4. What of his red garment?– In Revelation 19 Christ appears riding a strong white horse and John speaks of the robe he wore: He is dressed in a robe dipped in blood, and his name is the Word of God (Rev 19:13).
5. What of his right arm being bared?: Here too I am mindful of a scripture which says, The LORD will lay bare his holy arm in the sight of all the nations, and all the ends of the earth will see the saving power of our God (Is 52:10) It is a symbol of his strength and his power to save and put down his enemies.
6. What of the fact that He is seated? As we have noted this is a depiction of the Last Judgment. And of that judgment scripture says, When the Son of Man comes in his glory, and all the angels with him, he will sit on his throne in heavenly glory. All the nations will be gathered before him, and he will separate the people one from another as a shepherd separates the sheep from the goats. He will put the sheep on his right and the goats on his left. (Matt 25:41-43) I am mindful of the old Latin Hymn Dies Irae which says poetically: When the Judge his seat attaineth, and each hidden deed arraigneth, nothing unavenged remaineth.
7. What of the angels at his feet?
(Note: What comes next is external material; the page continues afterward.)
Computed values

LDA run on Si2 Te1 (space group Cmcm) finished: V/N = 24 A^3/atom
r²SCAN run on Ca1 Ge4 La1 Mn4 (space group P4/mmm) (remark: doubtful) finished: V/N = 20 A^3/atom
HSE06 run on Mg2MoInO6 (space group R3) finished: V/N = 11 A^3/atom
PET-OMat-S (machine-learned potential) run on GeSi13 (space group Cm), at 1.5 GPa finished: V/N = 20 A^3/atom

In the Book of Ezekiel (1:4-21 and 10:1-22), there is a vision of the four living creatures or Cherubim around a throne, each having four faces, four wings, the stature of a man, four sides, the hands of a man, the soles of a calf. Further, we have already seen that when the Lord returns he will be accompanied by his angels. Finally Psalm 99 says, The LORD reigns, let the nations tremble; he sits enthroned between the cherubim, let the earth shake. Great is the LORD in Zion; he is exalted over all the nations (Ps 99:1-2) Somebody say Amen!